CXO

Tips for gauging soft skills in IT hires

Soft skills, such as the ability to listen and communicate well, separate the merely technically proficient from the all-around team players. Get some expert tips for gauging your next potential hire's ability to work within your organization.


Technical skills are pretty easy to gauge. Give the candidates a test, run down a list of established questions, and see how much they know. But even top technical skills aren't always enough to cut it. You have to find people who will work well with your company, your culture, and your clients. You need to know that your hires have the soft skills—such as listening and communicating—necessary to keep everybody happy and make them more effective employees.

According to the experts we consulted, you can assess soft skills by asking the right questions and knowing what to listen for in the answers. Here are some of the tips they proposed that you can put to use in your next interview.
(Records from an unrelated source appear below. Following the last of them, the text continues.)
Simulation summary

Q: What does DFT-LDA give for the (110) surface of Sc3InAlN5 (I4mm) (8.8 Å film)?
A: The surface energy per unit area is 1.18 J/m^2.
BaMnRhP2 [I-4m2, No. 119]
functional: MACE-MPA-0 (machine-learned potential)
remark: without LO-TO splitting
maximum zone-center phonon frequency (no LO-TO splitting): 305 cm^-1

Ta6Ir5Ru3Al2 [I4mm, No. 107]
functional: PET-OMat-S (machine-learned potential)
heat of formation: -0.6 eV/atom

Simulation summary

| compound | space group | system | method | remark | result |
|---|---|---|---|---|---|
| Ag5Cu2Al7 | #187 | - | r2SCAN | - | a-axis lattice constant 2.885 Å; c lattice constant 30.22 Å |
| YAlSi2 | #164 | neutral Y monovacancy (V_Y), 32-atom supercell | LDA | doubtful | electronic DOS in a window of about ±0.4 eV centered on the Fermi energy 0.266 states/eV per atom |
| Ti6PtTe2 | #189 | neutral Ti monovacancy (V_Ti) (11-fold site), 27-atom simulation cell, with respect to the elemental phases | r2SCAN+SOC | doubtful: it includes the strain energy of another functional's geometry | defect formation enthalpy ΔHf 1.28 eV |
| Ca4PdIn | #15 | (001) surface plane, thickness t = 8.4 Å | r2SCAN | - | surface energy σ 0.69 J/m^2 |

DFT results

CuLa2O6Pd (R-3), +3% biaxial strain in the (0001) plane by DFT (r2SCAN) => strain component in the direction normal to (0001) -2.851 %
AlGa4NP4 (R3m), -1.5% biaxial strain in the (0001) plane by hybrid DFT (HSE06) => strain component in the direction normal to (0001) 0.692 %
ordered SnS1.2Te0.8 (P3m1), +0.8% biaxial strain in the (0001) plane by r²SCAN+D3(BJ) => strain component in the direction normal to (0001) -0.803 %
Ga2InPAs2 (P3m1), -1.5% biaxial strain in the (0001) plane by hybrid DFT (HSE06) => strain component in the direction normal to (0001) 0.463 %
alpha-NiS (P63/mmc), -1.5% biaxial strain in the (0001) plane by DFT (r2SCAN) => strain component in the direction normal to (0001) 1.519 %
V2Re7 (P-3m1), -1.6% biaxial strain in the (0001) plane by DFT (r2SCAN) => strain component in the direction normal to (0001) 1.427 %
CePt2Zn3 (P6/mmm), -3% biaxial strain in the (0001) plane by DFT (PBEsol) => strain component in the direction normal to (0001) 2.924 %
AlB2-type chromium diboride, -1% biaxial strain in the (0001) plane by DFT (PBEsol) => strain component in the direction normal to (0001) 1.449 %
Ge3Hf5 (P63/mcm), -0.5% biaxial strain in the (0001) plane by DFT (r2SCAN) => strain component in the direction normal to (0001) 0.211 %
PbTe2Zn (R3m), +1% biaxial strain in the (0001) plane by HSE06+D3 => strain component in the direction normal to (0001) -0.922 %
CrF6Ni (R-3), -3% biaxial strain in the (0001) plane by hybrid DFT (HSE06) => strain component in the direction normal to (0001) 1.660 %
N5Nb2Ta2V (P-6m2), +1.5% biaxial strain in the (0001) plane by DFT (r2SCAN) => strain component in the direction normal to (0001) -0.480 %
AgBi2HgSr2 (P3m1), -0.75% biaxial strain in the (0001) plane by DFT (r2SCAN) => strain component in the direction normal to (0001) 0.731 %
Co2Fe5Pt (R3m), +4.5% biaxial strain in the (0001) plane by DFT (PBEsol) => strain component in the direction normal to (0001) -2.389 %
ordered GaTe0.375Se0.625 (P3m1), +3% biaxial strain in the (0001) plane by r²SCAN+D3(BJ) => strain component in the direction normal to (0001) -1.724 %
F4HLi5 (R-3m), +4.5% biaxial strain in the (0001) plane by hybrid DFT (HSE06) => strain component in the direction normal to (0001) -1.447 %
As4Cu2Sr3Zn2 (P-3m1), +2.4% biaxial strain in the (0001) plane by DFT (r2SCAN) => strain component in the direction normal to (0001) -1.389 %
Co2FeNi2 (R3m), +1.5% biaxial strain in the (0001) plane by DFT (PBEsol) => strain component in the direction normal to (0001) -0.825 %
PtS6Zr2 (P-31m), -1% biaxial strain in the (0001) plane by HSE06+D3 => strain component in the direction normal to (0001) 0.812 %
Cs2MoI3Br3 (P-3m1), +1% biaxial strain in the (0001) plane by DFT (r2SCAN) => strain component in the direction normal to (0001) -0.366 %
N3NbTaV (P3m1), +1.5% biaxial strain in the (0001) plane by DFT (r2SCAN) => strain component in the direction normal to (0001) -0.471 %
AlC3Cr2Ta2 (P63/mmc), -1% biaxial strain in the (0001) plane by DFT (PBEsol) => strain component in the direction normal to (0001) 0.727 %
Al4As4SZn (R3m), -3.6% biaxial strain in the (0001) plane by hybrid DFT (HSE06) => strain component in the direction normal to (0001) 1.953 %
BaNiF6 (barium hexafluoronickelate(IV)) (R-3m), +3% biaxial strain in the (0001) plane by hybrid DFT (HSE06) => strain component in the direction normal to (0001) -1.390 %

1. Ge2In2O5 in No. 164: GW (G₀W₀@PBEsol) calculated band gap 0.57 eV
2. CaCdZn2O4 in No. 38, +3% (010) biaxial strain: GW (G₀W₀@PBE) calculated band gap 1.51 eV
3. FeCoPdCu in Pmmm, -1.5% biaxial strain in the (001) plane: PBEsol calculated band gap 0.00 eV
4. MgCdSn2O6 in No. 31, -0.75% (001) biaxial strain: PBEsol calculated band gap 1.58 eV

First-principles data

aqueous equilibrium [Ce(H2O)9]⁴⁺ + HPO4²⁻ ⇌ [Ce(H2PO4)(OH)(H2O)6]²⁺ + 2 H2O, ligand, in any protonation state: phosphate by r²SCAN-D4/SMD//B3LYP-D4 with 12 explicit outer waters (remark: the same calculation in ωB97M-V/SMD missed its lab check; the method's mean absolute error on like measurements is 1.9 log units) → log10 of the stability constant at 25 °C 8.9
aqueous complexation reaction [Bi(H₂O)₈]3+ + C₃H₄N₂ = [Bi(C₃H₄N₂)(H₂O)₇]3+ + H₂O, ligand, in any protonation state: imidazole by r²SCAN-D4/SMD//B3LYP-D4 with no outer waters (remark: the same calculation in ωB97M-V/SMD missed its lab check; the method's mean absolute error on like measurements is 8.8 log units) → log10 of the stability constant at 25 °C 3.0
reaction of aqueous NbF₅(H₂O)₂ with F⁻ to form NbF₆⁻ and 2 H₂O by PBE0-D3(BJ)/SMD//B3LYP-D4 with no outer waters (remark: the same calculation in ωB97M-V/SMD missed its lab check; the method's mean absolute error on like measurements is 8.8 log units) → log10 of the stability constant at 25 °C 27.7
binding of F⁻ to [MnF₃(H₂O)₃] in water to give [MnF₄(H₂O)₂]⁻ and H₂O by r²SCAN-D4/SMD//B3LYP-D4 with 12 explicit outer waters (remark: the same calculation in ωB97M-V/SMD missed its lab check; the method's mean absolute error on like measurements is 1.9 log units) → log10 of the stability constant at 25 °C 2.3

First-principles data

According to BLYP+D3, ZnPS3 [C2/m] has a harmonic average of the effective mass of holes over crystal directions of 0.640 m_0.
According to DFT (LDA), Mg2CdZnSO3 [Pm] has a harmonic average of the effective mass of holes over crystal directions of 0.516 m_0 and an alloy formation enthalpy from the Pm parent compounds Mg2CdZnO4 and Mg2CdZnS4 of 25.76 meV per atom.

Simulation summary

## Mg2ZnCdSSe3 (Cm), 1 + 1 superlattice
GGA-PBEsol results
mean atomic volume: 25 A^3/atom

## Nb2Co2Ga (P4/mbm)
GGA-PBEsol results
mean atomic volume: 14 A^3/atom

## Mg4ZnSiAl4 (Pmma), 2 + 2 superlattice
GGA-PBEsol results
remark: doubtful: the k-mesh, or the interpolation on it, may be too coarse
lattice parameter a: 4.380 Å
b-axis lattice constant: 2.948 Å
unit-cell edge length c: 27.84 Å

## Ti2Fe3Pt3 (Pmmm)
r²SCAN results
remark: doubtful: it includes the strain energy of another functional's geometry
enthalpy of formation: -0.6 eV atom⁻¹

## ordered Ba0.5Sr0.5S3 (C2), superlattice with a 1 + 1 repeat
r²SCAN results
mean atomic volume: 27 A^3/atom

## MnCoSi (P63/mmc)
HSE results
remark: doubtful: it includes the strain energy of another functional's geometry
enthalpy of formation: -0.2 eV atom⁻¹

## TiO (P-62m)
DFT-LDA results
electronic density of states near the Fermi level (within about 0.4 eV): 0.298 states/eV per atom

## CsMnBr3 (P63/mmc)
SOGGA results
remark: not the ground state
enthalpy of formation: -1.3 eV atom⁻¹

## ordered CoSi0.5Ge0.5 (Pm), superlattice with a 4 + 4 repeat
GGA-PBEsol results
mean atomic volume: 12 A^3/atom

## YLuNi4Sb2 (P-6m2), superlattice with a 1 + 1 repeat
r²SCAN results
calculated density: 9.018 g/cm3
average distance from each atom to its closest neighbor: 2.636 Å
lattice parameter a: 4.256 Å
unit-cell edge length c: 8.710 Å
average nearest-neighbor distance around Y (CN = 14): 3.070 Å
average nearest-neighbor distance around Lu (CN = 14): 3.018 Å

## AlSb (P63/mmc)
r²SCAN results
computed bandgap energy: 0.0 eV
measured: AlSb (zincblende, F-43m): band gap 1.63 eV

## Na2RhSbSe4 (P21/m), 2 + 2 superlattice
BEEF-vdW results
mean atomic volume: 24 A^3/atom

IrAl2 (P4/mmm); DFT-PBE; volume per atom: 17.3 Å³/atom
Ta2Al3 (P4/m, No. 83); PET-OMat-S (machine-learned potential); volume per atom: 16.5 Å³/atom
K2CuFeF6 (P4/mmm, No. 123); AM05; volume per atom: 14.0 Å³/atom
cubic perovskite RbZnF3 (Pm-3m, No. 221); r2SCAN+D4; volume per atom: 13.8 Å³/atom [experiment: RbZnF3 (P63/mmc): volume 14.50 Å³/atom (diffraction)]
Cs2Cr6O13 (C2/m, No. 12); PBE+U; volume per atom: 13.3 Å³/atom
Ag5InAsO6 (P312, No. 149); SevenNet-0 (machine-learned potential); volume per atom: 13.9 Å³/atom
Ca3VSe4 (Pm-3m, No. 221); DFT-PBEsol; volume per atom: 23.3 Å³/atom
TiTa5Al2C4 (P3m1, No. 156); PET-MAD-S 1.6 (machine-learned potential); volume per atom: 13.1 Å³/atom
DFT results

Crystal	System	Method	Remark	Result
Nb cluster with 3 atoms on H-covered Si(111), at one H per top Si atom	best structure found, including reacted configurations	r2SCAN+rVV10	this method missed its lab check; it reacts with the surface, and a lower structure may well be missing	binding energy per atom against isolated adatoms (positive if bound) 1.76 eV; energy per atom relative to the bulk metal 1.60 eV; binding energy per atom against free atoms (positive if bound) 5.16 eV
tin cluster (n = 5) on a bare TiN(100) substrate	most favorable adsorption geometry found, cluster unreacted with the surface	PBEsol	the same calculation in r2SCAN+rVV10 missed its lab check; a larger cell may hold a lower, longer shape	binding energy per atom against isolated adatoms (positive if bound) 0.32 eV; energy to detach one atom as an isolated adatom 0.24 eV; energy to split into adsorbed clusters of 3 and 2 atoms 0.23 eV
a 5-atom Cu cluster on α-cristobalite SiO2(101) with 4.9 F per nm²	lowest form found, unreacted with the surface	r2SCAN+rVV10	this method missed its lab check	binding energy per atom against isolated adatoms (positive if bound) 1.79 eV; energy to detach one atom as an isolated adatom 2.21 eV; energy per atom relative to the bulk metal 2.12 eV; binding energy per atom against free atoms (positive if bound) 2.02 eV; energy to split into adsorbed clusters of 3 and 2 atoms 2.41 eV
6-atom Au cluster on the bare α-Al₂O₃(0001) surface	most favorable adsorption geometry found, cluster unreacted with the surface	rev-vdW-DF2	the same calculation in r2SCAN+rVV10 missed its lab check; the flat form isn't level	binding energy per atom against isolated adatoms (positive if bound) 1.43 eV; energy to detach one atom as an isolated adatom 2.24 eV; energy per atom relative to the bulk metal 0.92 eV; binding energy per atom against free atoms (positive if bound) 2.45 eV; energy to split into adsorbed clusters of 4 and 2 atoms 1.40 eV; energy to split into adsorbed clusters of 3 and 3 atoms 1.97 eV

Computed values

When the (100) surface of Ta7Nb (I4/mmm) (9.3 Å film) is calculated with hybrid DFT (HSE06), the work function is 4.99 eV.
We ran DFT (r2SCAN) on TaNb₃Ru₄(110) (P4/mmm, tetragonal) (6.4 Å slab) and found that its work function is 4.61 eV.
When a (100) film of Y₂HfGa₂ (approximately 14 Å thick, indexed in the ordered unit cell, with Pb on the outermost Ga sites) is calculated with optB88-vdW, the work function is 3.62 eV.
When NbV₆Mo₂(001) (C2/m, monoclinic) (8.7 Å slab) is calculated with DFT (PBEsol), the work function is 3.78 eV.
We ran HSE12s on Mo₄BSi(101) (P4/mcc, tetragonal) (9.2 Å slab) and found that its work function is 4.25 eV.
When La₂Pd₄InAl(101̄0) (P3̄m1, trigonal) (7.8 Å slab) is calculated with DFT (r2SCAN), the work function is 3.29 eV.
When Pt₂Ag(101̄0) (P3̄m1, trigonal) (11.9 Å slab) is calculated with HISS, the work function is 5.11 eV.
When a sheet of Ni₃GeTe₂ (P6₃/mmc, hexagonal) (1 monolayer) is calculated with rMS-RPBEl, the work function is 4.19 eV.
We ran hybrid DFT (HSE06) on the (11-20) surface of Co2NiCu (R3m) (3.7 Å film) (remark: doubtful) and found that its work function is 4.21 eV.
When a (101) film of Ta₂Al (thickness: approx. 10 Å) is calculated with hybrid DFT (HSE06), the work function is 4.20 eV.
When Ta₅W₄Al(101) (P4/mmm, tetragonal) (9.6 Å slab) is calculated with r2SCAN+SOC, the work function is 3.97 eV.
When the (11-20) surface of CaLaPt4In2 (P-6m2) (11.5 Å film) is calculated with DFT (r2SCAN), the work function is 3.70 eV.
When YbNi₂B₂C(100) (I4/mmm, tetragonal) (6.9 Å slab) is calculated with MS0, the work function is 3.89 eV.
We ran AM05 on a (010) film of Ag₃O₄ (thickness: approx. 9 Å) and found that its work function is 6.03 eV.
We ran DFT (r2SCAN) on the (101) surface of LaRu2Sb2 (I4/mmm) (12.3 Å film) and found that its work function is 4.54 eV.
We ran DFT (r2SCAN) on the (001) surface of AuCu3Al2 (I41/amd) (5.7 Å film) (remark: doubtful) and found that its work function is 4.56 eV.
We ran DFT (r2SCAN) on NiAg₂Al₅(112̄0) (R3m, rhombohedral) (5.7 Å slab) (remark: doubtful: the cells may differ in a second way, such as a distortion that only some of them made, so their differences needn't come from the stated change) and found that its work function is 4.38 eV.
We ran SCAN+rVV10 on Ti₆Al₂O(101̄0) (P3̄m1, trigonal) (9.9 Å slab) and found that its work function is 4.18 eV.
When Nb₄AlSiC₂(112̄0) (P6̄m2, hexagonal) (7.8 Å slab) is calculated with DFT (PBEsol), the work function is 3.84 eV.
We ran rev-vdW-DF2 on TiMo₂Al₂(100) (P4/mbm, tetragonal) (6.7 Å slab) and found that its work function is 4.39 eV.
We ran DFT (PBEsol) on IrRh₂NiAl₄(101̄0) (R3̄m, rhombohedral) (3.6 Å slab) and found that its work function is 4.51 eV.
When a (001) film of YS (around 11 angstroms thick, outermost yttrium swapped out for gadolinium) is calculated with HSE12s (remark: doubtful: this k-mesh is coarse for a metal), the work function is 1.96 eV.
When a (110) film of Zr₂MnRh (around 11 angstroms thick, outermost manganese swapped out for nickel) is calculated with HSE12, the work function is 4.01 eV.
When a sheet of PtTa₂S₄Se₂ is calculated with DFT (r2SCAN) (remark: doubtful), the work function is 5.33 eV.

First-principles data

Compound & Symmetry & System & Theory & Remark & Result \\
\hline
Zn2GeTe4 & I-42m & (101) surface, 5.3 Å film & DFT-HSE06 & - & theoretical direct gap Eg,dir 2.194 eV \\
Hf2Zr2C3O & R-3m & S dopant on an O site, 1 of 4 replaced & DFT-r2SCAN & doubtful & substitutional energy 3.1 eV \\
NbPdSi (niobium palladium silicide) & Pnma & (010) surface, 3.7-Å-thick slab & r2SCAN+D3(BJ)-ATM & - & D(E) averaged from about 0.2 eV below to about 0.2 eV above EF 0.708 states/eV per atom \\
Ba2MoO4 (barium molybdenum oxide) & I4/mmm & (001) surface, 13.5-Å-thick slab & DFT-PBEsol & - & surface formation energy 0.5 J/m2 \\
full-Heusler MnCo2Al & - & Mg dopant on a Mn site, 1 of 8 replaced & DFT-r2SCAN & - & lattice constant a 5.679 Å; ⟨dNN⟩ (dopant site, 8-fold coordination) 2.509 Å; ΔV_atom/V_atom 0.925 % \\
InAl2Sb3 (indium aluminum antimonide) & Cc & - & DFT-HSE06 & - & formation energy per atom -0.3 eV/atom \\
SrSbO2Cl & Cmcm & - & DFT (LDA) & - & volume 18 Å³ per atom \\
Ba2IrO6 (barium iridium oxide) & Fm-3m & (111) surface, 14.0-Å-thick slab & DFT-HSE06 & - & work function Φ 4.8 eV \\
Crystal & Space group & Case & Functional & Remark & Lattice thermal conductivity within one 100 nm grain (a) [W/(m K)] & Lattice thermal conductivity within one 100 nm grain (b) [W/(m K)] & Lattice thermal conductivity within one 100 nm grain (c) [W/(m K)] \\
\hline
CaLa4Si3O13 & P63 & at 300 K & r²SCAN & - & 1.5 & 1.5 & 1.6 \\
NdSF & P4/nmm & at a temperature of 300 K & r²SCAN & - & 4.1 & 4.1 & 3.5 \\
ZnIn$_2$Te$_2$Se$_2$ & P1 & at a temperature of 600 K & r2SCAN+rVV10 & - & 1.3 & 1.4 & 1.5 \\
Gd7O12 & R-3 & at 300 K & r²SCAN & metallic, and in good metals electrons carry most of the heat; the lattice part leaves out scattering by electrons, so may be too high & 2.4 & 2.4 & 2.5 \\
gadolinium molybdenum oxide (Gd$_2$MoO$_6$) & I4$_1$/acd & at a temperature of 300 K & r²SCAN & - & 3.1 & 3.1 & 1.5 \\
BaAuSF & Cmme & at 300 K & r²SCAN & - & 2.2 & 1.9 & 0.99 \\
scandium carbide (Sc$_3$C$_4$) & P4/mnc & at a temperature of 600 K & r²SCAN & metallic, and in good metals electrons carry most of the heat; the lattice part leaves out scattering by electrons, so may be too high & 3.6 & 3.6 & 2.3 \\
Sn3(P2O7)2 & P21/c & at 600 K & r²SCAN & - & 0.86 & 0.79 & 0.88 \\
mercury zinc telluride (HgZnTe$_2$) & R3m & at a temperature of 300 K & r2SCAN+rVV10 & - & 1.3 & 1.3 & 0.66 \\
indium chromium fluoride (InCrF$_4$) & C2/c & at a temperature of 300 K & r2SCAN+U & - & 0.77 & 1.8 & 2.2 \\
ruthenium disulfide (RuS$_2$) & Pnnm & at a temperature of 300 K & r²SCAN & - & 16 & 17 & 24 \\
ZnBeS2 & R3m & at 300 K & r²SCAN & - & 14 & 14 & 7.4 \\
{"compound": "AgCu2I4", "space_group": "P-42m, tetragonal", "system": "ε_biax = -2.4% in the (001) plane", "method": "DFT-PBEsol", "lowest zone-center optical phonon frequency (negative if imaginary) [cm⁻¹]": 42.29}
{"compound": "BaCdIn3", "space_group": "I-4m2, tetragonal", "system": "-1% uniaxial deformation along [100]", "method": "PET-MAD-S 1.6 (machine-learned potential)", "E(ε) − E(0) [meV/atom]": 0.550, "σ (uniaxial, tension positive) [GPa]": -0.570}
{"compound": "Hg5SeTe4", "space_group": "Imm2", "method": "Stillinger-Weber (force field)", "compression modulus [GPa]": 44}
{"compound": "Zr6ScGa2O3", "space_group": "C2/m, monoclinic", "method": "DFT (LDA)", "remark": "doubtful: it includes the strain energy of another functional's geometry", "formation enthalpy [eV atom⁻¹]": -1.58}
{"compound": "CaCdZn3Se5", "space_group": "Imm2, orthorhombic", "method": "DFT-r2SCAN", "formation enthalpy [eV atom⁻¹]": -1.02}
{"compound": "Cd2Mn5Te7", "space_group": "R3m, rhombohedral", "system": "lattice parameters set to Cd2Zn5Te7 values", "method": "DFT-PBEsol", "DOS within ~0.4 eV of E_F [states/eV per atom]": 0.526, "spin polarization near E_F [%]": -58.16, "maximum spin magnetic moment on a single atom [Bohr magnetons]": 4.300}
{"compound": "ordered Sn0.5Ge0.5", "space_group": "P3m1, trigonal", "method": "AM05", "lowest zone-center optical phonon frequency (negative if imaginary) [cm⁻¹]": 34.96}
{"compound": "FeMn3B2", "space_group": "Fmm2, orthorhombic", "method": "PET-OMat-S (machine-learned potential)", "remark": "without LO-TO splitting", "highest-frequency Γ mode without LO–TO splitting [cm⁻¹]": 594}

Experimentally, bulk SiO2 (quartz, P3121) has a band gap of 9.0 eV (approximate).
Task: estimate the DFT-HSE06 result for the (110) face of orthorhombic tridymite (silica) (#20) (13.2 Å film).
Answer: calculated bandgap 3.17 eV

Q: What does HSE06@PBE give for a nanosheet of Ga8Se5Te2S?
A: The calculated bandgap is 2.55 eV.

Q: What does DFT-r2SCAN give for the Cs2PdI6(100) surface (#139) (18.5 Å film)?
A: The calculated bandgap is 0.70 eV.

Task: estimate the DFT-PBEsol result for AlBSb2 (#160).
Answer: calculated bandgap 0.00 eV

Q: What does DFT (LDA) give for the Sr4MgZnN4(100) surface (#65) (8.1 Å film)?
A: The calculated bandgap is 0.21 eV.

Q: What does DFT-HSE06 give for a sheet of WS3 (P4/ncc) (1 layer)?
A: The calculated bandgap is 1.68 eV.

Q: What does AM05 give for CuZr (#166)?
A: The calculated bandgap is 0.00 eV.

Task: estimate the PBE+D3 result for the Mg2AsI(11-20) surface (#160) (8.9 Å film).
Answer: calculated bandgap 1.32 eV

Task: estimate the DFT-HSE06 result for InScTe3 (Cm) (remark: doubtful: the k-points may have missed a band edge, or a crossing of bands).
Answer: calculated bandgap 0.42 eV

Task: estimate the HSE06@PBE result for Rb2KTaO8 (I-42m).
Answer: calculated bandgap 5.56 eV

Task: estimate the HSE06@PBE result for ordered AlSb0.25As0.75 (#215).
Answer: calculated bandgap 1.36 eV

In the lab, Al0.5In0.5P (alloy, F-43m) shows a smallest direct gap of 2.61 eV (film, 6e+17 carriers per cm³, p-type cladding layer in laser structure, photoreflectance).
Task: estimate the HSE06@PBE result for the (010) surface of InAlP2 (Cm) (4.0 Å film).
Answer: calculated bandgap 2.86 eV

In the lab, bulk Al (Fm-3m) shows a band gap of 0 eV (a metal, no gap).
Task: estimate the DFT-PBE result for the aluminum(111) surface (#225) (11.6 Å film).
Answer: calculated bandgap 0.00 eV

In the lab, bulk PbSnS2 (Pnma) shows an optical gap of 1.05 eV.
Q: What does DFT-r2SCAN give for the (010) surface of PbSnS2 (Amm2) (4.1 Å film)?
A: The calculated bandgap is 1.72 eV.

Q: What does DFT-PBE give for a (001) film of TaC (about 13 Å thick, with Zr for the outermost Ta)?
A: The calculated bandgap is 0.00 eV.

Q: What does DFT-PBEsol give for the MnP-type palladium monogermanide(001) surface (#62) (12.4 Å film)?
A: The calculated bandgap is 0.00 eV.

Computed values

sX-LDA gives monoclinic RbCuCl3 in C2/c a computed gap between filled and empty levels of 4.267 eV and a largest spin moment on one atom of 0.778 μB.
DFT-r2SCAN gives a neutral H interstitial in Ba5Mg4In4 in P-1 (26-atom cell) a density of states within about 0.4 eV of the Fermi level of 0.733 states/eV per atom.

| Compound | Case | Theory | Remark | log₁₀(k_TST/s⁻¹) per bond (80 °C, [etchant] = 1 M) |
|---|---|---|---|---|
| aqueous reaction of the HF₂⁻ ion with Al(OH)₂(H₂O)–OSi(OH)₃ (a molecular model of aluminum silicate) to cleave the Al–O linkage | 3 additional explicit waters, etchant concentration 1 mol/L, via initial coordination of the entering group to the metal | LC-ωPBE-D3(BJ)/SMD//B3LYP-D4 | this method missed its lab check; the change with temperature is unreliable; the metal has fewer neighbors than in many solids, so may react far more easily than its film; the metal may hold too few waters; ωB97M-V's barriers on metals are below measured ones; forms with a further bridge, which can be much lower, were left out | 4.6 |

With DFT (r2SCAN), we obtain for MgNiIrIn in F-43m a reflectance at 450 nm of 49 %, a reflectance at 550 nm of 57 %, a reflectance at 633 nm of 59 % and a reflectance at 650 nm of 60 %. With DFT (r2SCAN), we obtain for Ag2O7Ta2 in Fd-3m a reflectance at 450 nm of 12 %, a reflectance at 550 nm of 9 %, a reflectance at 633 nm of 8 % and a reflectance at 650 nm of 13 %.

Propose work-related scenarios and listen for clues
"Ask the candidate how he [or she] would proceed with a specific assignment and listen carefully to the answer," said Helen LaVan, professor of management at DePaul University. "If the answer involves sitting down and writing code, this person is more a lone wolf than a team player."

That's not always a bad thing, LaVan points out, but if your line of work requires extensive analysis and collaboration, you'll probably want to hear an answer that indicates the candidate likes to talk with others when working. A person appropriate for a team type job might answer with something along the lines of, "I'd gather information from other managers, and ascertain who the end-user is and what format they need data presented in," and so on.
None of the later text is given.